Document extract =

In that inornate beginning, overwhelmed by the character’s verbal incontinence, we glimpse Hašek’s narrative intention: to degrade history, History in uppercase, until it becomes a trivial series of foolish tales. The assassination of the heir to the Austrian throne constitutes one of the most consequential events in our century. The shot that ended the life of the Archduke marked the beginning of the First World War, an event that would change Europe’s political landscape and, in the medium or long term, the world. The collapse of the empire would give rise to a new series of nation states. Bohemia, the country where Švejk lived, would unite with Slovakia to form the Republic of Czechoslovakia. Inside Russia, the other great empire of Continental Europe, a transformation of the social, political, and economic structures would take place that would introduce others that until then had been regarded with the conflicting emotions of loathing and hope. Utopia was becoming a reality. Borders everywhere would change. There would be a new distribution of colonial territories and spheres of influence. For Švejk, the assassination of Ferdinand of Habsburg is reduced to the level of the death of the druggist Prusa’s delivery boy, that idiot who accidentally ingested a hair lotion, that of Kokoška, the collector of dog excrement on the streets of Prague, or the soldier who hanged himself with the jailer’s suspenders. The episodes of greater historical significance are trivialized upon being compared with the most anodyne human detritus. Hereafter, this device will become one of the hallmarks of the best contemporary Czech narrative. The tone of the Švejk’s soliloquies resembles the delirium of those drunkards who remember everything only to confuse everything. Hašek’s world is a world upside down, where the mechanisms of power are confused with carnival and where plot and language constitute a marked unity with a Rabelaisian seal.

Angelo María Ripellino believes that The Good Soldier Švejk belongs to the tradition of Habsburgian literature. “Even if it does so with harshness and bitterness and without a minimum of sympathy, the book expresses the agony of the Empire, the Finis Austriae , the twilight of Kakania, of that — as Musil said — misunderstood and now non-existent nation that was in so many ways an unappreciated model.” Hašek’s book, in fact, does not reveal any sympathy for this world or any of its myths. He does not delight in ironizing the extreme complexity of a culture in the process of growing dark as Musil does in The Man Without Qualities , or in the heroic military exploits regarded for centuries as the most valuable foundation of that dual monarchy — royal and imperial — as occurs in the novels of Lerner-Holenia, or in the bitter and melancholy memory of its gradual dissolution, as in Joseph Roth’s Radetzky March , or the delusional pathos with which Andrzej Kuśniewicz, one of the great chroniclers of that collapse, a Pole born in Galicia, one of the eastern regions of the Empire, who, in The King of the Two Sicilies and Lesson in a Dead Language , describes the death rattle of the final agony. Hašek doesn’t feel the slightest nostalgia for that defeated world on the verge of extinction. The information we have about the character testifies to his disdain for everything related to that political entity, its culture, its customs, its religion. Above all, he detested the judicial and administrative mechanisms in whose labyrinth Švejk, just like the characters of Kafka, his contemporaries, stumble endlessly, as an example that no one, no matter where he was, could permanently escape its tentacles.

Activity =
Use the text on Hašek and Švejk to answer these questions.
1. With what land would Bohemia unite to form the Republic of Czechoslovakia?
2. What did the druggist Prusa's delivery boy accidentally ingest?
3. To which literary tradition does Angelo María Ripellino believe The Good Soldier Švejk belongs?

The data =
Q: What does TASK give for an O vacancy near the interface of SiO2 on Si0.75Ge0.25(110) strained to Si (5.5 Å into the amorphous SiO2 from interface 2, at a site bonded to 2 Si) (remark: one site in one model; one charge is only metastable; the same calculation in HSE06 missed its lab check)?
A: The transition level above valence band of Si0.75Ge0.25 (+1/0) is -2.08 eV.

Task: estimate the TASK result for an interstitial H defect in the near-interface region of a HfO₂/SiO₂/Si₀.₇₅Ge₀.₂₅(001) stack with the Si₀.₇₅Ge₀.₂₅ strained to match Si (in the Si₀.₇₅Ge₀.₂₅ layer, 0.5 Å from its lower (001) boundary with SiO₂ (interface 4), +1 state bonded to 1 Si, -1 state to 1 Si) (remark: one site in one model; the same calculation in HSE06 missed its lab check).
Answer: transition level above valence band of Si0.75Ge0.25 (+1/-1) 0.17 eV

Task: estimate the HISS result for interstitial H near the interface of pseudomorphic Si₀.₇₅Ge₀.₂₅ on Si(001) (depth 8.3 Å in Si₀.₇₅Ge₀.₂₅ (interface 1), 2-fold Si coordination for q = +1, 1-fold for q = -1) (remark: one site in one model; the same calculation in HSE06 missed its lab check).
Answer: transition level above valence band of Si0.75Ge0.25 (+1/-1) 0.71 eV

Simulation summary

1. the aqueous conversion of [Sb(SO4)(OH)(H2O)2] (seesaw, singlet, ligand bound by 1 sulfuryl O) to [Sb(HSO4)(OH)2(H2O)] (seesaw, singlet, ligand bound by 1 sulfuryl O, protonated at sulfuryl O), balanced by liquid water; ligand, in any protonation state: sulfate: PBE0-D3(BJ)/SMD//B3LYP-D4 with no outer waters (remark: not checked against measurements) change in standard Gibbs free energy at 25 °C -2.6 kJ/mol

---

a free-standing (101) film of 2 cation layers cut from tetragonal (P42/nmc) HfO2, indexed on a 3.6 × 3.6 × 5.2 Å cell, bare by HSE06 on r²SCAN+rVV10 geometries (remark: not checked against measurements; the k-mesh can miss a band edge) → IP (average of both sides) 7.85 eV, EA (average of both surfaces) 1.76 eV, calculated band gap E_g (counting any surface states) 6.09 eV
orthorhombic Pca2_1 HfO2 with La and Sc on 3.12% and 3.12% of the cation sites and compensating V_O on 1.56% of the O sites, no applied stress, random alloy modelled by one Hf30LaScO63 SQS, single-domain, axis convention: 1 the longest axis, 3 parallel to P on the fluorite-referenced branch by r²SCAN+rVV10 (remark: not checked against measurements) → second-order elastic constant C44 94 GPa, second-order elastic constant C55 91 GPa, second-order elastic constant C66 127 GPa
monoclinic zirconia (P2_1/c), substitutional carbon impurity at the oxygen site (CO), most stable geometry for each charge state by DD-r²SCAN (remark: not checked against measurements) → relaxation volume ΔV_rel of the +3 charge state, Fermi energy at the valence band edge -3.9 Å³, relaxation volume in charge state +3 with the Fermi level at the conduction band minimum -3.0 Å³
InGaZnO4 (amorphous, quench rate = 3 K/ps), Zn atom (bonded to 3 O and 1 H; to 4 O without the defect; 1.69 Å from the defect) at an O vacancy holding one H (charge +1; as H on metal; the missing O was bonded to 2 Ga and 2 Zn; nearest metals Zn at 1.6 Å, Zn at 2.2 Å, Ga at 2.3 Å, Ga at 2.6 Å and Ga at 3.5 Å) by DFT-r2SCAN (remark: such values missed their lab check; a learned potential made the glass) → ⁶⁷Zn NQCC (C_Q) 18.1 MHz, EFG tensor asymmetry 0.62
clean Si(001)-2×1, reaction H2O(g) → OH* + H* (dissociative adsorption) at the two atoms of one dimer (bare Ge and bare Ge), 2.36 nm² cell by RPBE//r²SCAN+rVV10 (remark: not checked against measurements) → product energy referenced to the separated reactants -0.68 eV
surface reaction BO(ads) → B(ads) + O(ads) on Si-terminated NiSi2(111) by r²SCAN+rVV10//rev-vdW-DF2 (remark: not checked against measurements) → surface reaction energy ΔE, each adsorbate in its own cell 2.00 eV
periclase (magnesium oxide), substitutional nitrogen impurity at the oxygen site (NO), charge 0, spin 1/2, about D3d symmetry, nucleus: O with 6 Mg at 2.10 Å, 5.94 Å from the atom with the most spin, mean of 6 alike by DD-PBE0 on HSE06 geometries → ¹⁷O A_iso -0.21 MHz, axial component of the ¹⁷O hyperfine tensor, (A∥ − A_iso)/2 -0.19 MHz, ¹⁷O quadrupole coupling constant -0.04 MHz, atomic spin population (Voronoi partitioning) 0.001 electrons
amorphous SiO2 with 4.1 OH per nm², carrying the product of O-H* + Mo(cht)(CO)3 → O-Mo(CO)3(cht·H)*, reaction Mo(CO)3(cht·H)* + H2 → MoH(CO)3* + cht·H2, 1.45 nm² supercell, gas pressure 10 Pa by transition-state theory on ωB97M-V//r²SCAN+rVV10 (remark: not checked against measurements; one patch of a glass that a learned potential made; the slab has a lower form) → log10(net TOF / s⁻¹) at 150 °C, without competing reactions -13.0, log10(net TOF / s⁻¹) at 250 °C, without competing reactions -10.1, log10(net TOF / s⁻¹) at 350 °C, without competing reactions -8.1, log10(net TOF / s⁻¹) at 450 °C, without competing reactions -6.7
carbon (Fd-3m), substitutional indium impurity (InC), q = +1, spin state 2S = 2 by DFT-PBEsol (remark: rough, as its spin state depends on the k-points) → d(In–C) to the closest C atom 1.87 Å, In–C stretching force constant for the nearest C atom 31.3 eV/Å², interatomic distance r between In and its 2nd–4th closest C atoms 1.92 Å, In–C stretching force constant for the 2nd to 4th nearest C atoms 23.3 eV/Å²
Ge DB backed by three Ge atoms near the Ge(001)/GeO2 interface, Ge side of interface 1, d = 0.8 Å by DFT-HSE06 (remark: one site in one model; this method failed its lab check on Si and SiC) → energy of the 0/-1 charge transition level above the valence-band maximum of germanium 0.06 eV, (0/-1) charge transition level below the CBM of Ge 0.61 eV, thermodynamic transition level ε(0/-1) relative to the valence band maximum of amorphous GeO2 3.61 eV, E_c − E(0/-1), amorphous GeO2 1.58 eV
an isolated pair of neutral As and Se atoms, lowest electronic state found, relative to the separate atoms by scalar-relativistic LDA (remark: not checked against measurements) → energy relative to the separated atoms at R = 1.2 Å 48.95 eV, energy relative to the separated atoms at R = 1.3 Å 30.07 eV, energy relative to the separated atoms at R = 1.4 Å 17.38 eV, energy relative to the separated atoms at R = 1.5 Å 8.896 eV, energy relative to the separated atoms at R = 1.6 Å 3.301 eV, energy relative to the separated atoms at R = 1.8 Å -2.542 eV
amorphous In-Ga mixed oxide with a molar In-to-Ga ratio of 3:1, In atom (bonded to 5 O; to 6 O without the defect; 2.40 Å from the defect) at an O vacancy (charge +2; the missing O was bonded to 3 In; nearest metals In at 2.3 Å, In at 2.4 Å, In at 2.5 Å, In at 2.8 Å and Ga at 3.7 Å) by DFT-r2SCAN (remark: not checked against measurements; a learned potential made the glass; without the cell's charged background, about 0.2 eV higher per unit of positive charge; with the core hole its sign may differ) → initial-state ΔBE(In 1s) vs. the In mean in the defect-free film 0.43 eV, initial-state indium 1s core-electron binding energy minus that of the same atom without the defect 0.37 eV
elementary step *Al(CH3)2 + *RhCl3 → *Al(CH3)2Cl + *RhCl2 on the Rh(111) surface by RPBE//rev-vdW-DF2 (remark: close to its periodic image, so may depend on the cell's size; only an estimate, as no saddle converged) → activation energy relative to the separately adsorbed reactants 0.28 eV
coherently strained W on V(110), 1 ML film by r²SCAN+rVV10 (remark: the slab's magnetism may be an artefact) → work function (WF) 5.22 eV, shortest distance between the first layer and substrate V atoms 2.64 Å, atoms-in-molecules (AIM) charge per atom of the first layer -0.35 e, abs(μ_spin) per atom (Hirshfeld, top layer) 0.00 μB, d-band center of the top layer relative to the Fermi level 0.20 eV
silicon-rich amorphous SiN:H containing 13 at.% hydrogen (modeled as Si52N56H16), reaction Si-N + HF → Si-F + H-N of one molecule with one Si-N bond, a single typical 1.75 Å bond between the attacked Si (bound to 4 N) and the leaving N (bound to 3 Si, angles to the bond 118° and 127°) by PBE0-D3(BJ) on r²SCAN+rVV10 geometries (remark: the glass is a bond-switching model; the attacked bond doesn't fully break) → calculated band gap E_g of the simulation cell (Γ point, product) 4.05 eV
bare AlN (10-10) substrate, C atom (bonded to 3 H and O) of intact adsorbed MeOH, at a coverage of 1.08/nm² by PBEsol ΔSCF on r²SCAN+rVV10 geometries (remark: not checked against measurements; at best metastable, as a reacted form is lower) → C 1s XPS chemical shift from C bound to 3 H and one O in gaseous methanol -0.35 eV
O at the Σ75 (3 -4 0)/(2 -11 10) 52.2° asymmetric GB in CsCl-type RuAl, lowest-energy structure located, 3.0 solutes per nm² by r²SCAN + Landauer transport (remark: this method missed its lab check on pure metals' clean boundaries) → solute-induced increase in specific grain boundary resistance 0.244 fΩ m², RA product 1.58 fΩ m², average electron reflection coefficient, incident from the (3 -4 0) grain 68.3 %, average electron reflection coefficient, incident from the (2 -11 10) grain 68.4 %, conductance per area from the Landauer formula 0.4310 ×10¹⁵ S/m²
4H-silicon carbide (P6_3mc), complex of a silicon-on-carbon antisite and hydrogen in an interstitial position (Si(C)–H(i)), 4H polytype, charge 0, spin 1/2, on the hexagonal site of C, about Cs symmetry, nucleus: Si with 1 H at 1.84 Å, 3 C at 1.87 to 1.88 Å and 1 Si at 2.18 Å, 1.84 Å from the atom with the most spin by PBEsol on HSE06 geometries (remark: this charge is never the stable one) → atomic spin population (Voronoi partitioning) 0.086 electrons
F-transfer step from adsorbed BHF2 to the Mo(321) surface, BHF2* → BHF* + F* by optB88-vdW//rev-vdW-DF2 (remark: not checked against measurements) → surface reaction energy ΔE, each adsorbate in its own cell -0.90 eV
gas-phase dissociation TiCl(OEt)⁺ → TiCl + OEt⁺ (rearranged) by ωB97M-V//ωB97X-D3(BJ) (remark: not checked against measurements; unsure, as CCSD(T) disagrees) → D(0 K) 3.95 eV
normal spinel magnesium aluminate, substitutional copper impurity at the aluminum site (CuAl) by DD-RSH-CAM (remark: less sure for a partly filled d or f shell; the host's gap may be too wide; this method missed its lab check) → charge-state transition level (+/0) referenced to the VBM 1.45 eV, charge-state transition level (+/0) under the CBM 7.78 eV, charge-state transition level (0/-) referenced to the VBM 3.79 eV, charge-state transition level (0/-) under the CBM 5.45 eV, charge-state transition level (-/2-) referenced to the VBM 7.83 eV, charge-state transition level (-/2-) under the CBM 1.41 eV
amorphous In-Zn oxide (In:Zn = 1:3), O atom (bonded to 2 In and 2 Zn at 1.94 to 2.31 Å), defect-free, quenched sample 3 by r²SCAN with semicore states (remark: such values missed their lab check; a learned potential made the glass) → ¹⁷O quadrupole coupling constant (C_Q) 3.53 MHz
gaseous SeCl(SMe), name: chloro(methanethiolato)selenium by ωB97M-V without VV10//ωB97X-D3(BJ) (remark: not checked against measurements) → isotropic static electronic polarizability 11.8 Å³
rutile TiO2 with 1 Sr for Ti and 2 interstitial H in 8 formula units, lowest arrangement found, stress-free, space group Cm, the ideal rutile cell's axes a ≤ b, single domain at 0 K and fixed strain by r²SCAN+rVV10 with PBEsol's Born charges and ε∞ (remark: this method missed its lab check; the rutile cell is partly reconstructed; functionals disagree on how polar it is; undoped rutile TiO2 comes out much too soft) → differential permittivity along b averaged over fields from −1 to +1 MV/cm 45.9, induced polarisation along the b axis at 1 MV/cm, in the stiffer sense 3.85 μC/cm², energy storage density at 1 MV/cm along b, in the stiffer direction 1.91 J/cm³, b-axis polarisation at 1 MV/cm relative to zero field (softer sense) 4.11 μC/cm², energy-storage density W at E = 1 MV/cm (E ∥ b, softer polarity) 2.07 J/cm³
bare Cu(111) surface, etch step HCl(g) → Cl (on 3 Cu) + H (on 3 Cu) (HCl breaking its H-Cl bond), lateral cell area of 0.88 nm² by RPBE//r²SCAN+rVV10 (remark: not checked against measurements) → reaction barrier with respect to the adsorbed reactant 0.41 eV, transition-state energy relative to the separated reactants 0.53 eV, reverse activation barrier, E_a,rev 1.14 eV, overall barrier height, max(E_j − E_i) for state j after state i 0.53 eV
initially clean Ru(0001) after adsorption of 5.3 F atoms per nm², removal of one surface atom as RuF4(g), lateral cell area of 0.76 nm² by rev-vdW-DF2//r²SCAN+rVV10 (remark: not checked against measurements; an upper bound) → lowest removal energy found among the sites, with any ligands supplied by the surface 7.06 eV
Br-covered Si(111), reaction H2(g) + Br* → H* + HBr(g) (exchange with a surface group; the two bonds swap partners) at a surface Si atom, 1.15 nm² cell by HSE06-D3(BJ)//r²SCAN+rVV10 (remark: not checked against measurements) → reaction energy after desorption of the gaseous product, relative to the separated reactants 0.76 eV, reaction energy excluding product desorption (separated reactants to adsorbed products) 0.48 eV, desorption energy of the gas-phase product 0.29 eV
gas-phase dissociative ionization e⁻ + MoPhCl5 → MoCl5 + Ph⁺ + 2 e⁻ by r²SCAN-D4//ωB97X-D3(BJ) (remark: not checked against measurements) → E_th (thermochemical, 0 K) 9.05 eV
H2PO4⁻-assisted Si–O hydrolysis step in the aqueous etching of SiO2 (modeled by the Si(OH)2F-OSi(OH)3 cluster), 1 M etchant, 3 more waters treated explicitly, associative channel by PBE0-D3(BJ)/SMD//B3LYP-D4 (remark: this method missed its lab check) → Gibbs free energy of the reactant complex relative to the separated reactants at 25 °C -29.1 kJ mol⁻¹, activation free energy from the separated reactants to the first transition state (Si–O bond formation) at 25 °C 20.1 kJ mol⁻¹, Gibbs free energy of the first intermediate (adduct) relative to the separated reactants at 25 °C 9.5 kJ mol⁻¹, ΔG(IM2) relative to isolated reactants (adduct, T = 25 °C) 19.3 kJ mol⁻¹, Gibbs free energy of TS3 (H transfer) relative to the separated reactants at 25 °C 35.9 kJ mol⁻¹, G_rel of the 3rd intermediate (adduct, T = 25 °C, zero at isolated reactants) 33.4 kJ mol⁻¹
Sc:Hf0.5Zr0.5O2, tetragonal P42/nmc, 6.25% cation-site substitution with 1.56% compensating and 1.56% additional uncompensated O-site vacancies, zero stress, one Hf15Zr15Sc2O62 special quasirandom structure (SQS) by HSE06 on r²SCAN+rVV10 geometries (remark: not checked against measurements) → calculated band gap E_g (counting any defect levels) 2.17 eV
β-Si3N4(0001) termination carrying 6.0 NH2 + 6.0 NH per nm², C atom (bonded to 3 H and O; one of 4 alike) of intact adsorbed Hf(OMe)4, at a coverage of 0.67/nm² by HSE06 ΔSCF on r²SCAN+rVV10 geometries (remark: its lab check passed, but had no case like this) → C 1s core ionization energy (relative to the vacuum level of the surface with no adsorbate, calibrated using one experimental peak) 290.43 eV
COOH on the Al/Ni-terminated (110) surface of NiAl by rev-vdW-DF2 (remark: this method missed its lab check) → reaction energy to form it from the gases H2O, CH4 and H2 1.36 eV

Solution for this problem =
1. Slovakia.
2. A hair lotion.
3. The tradition of Habsburgian literature.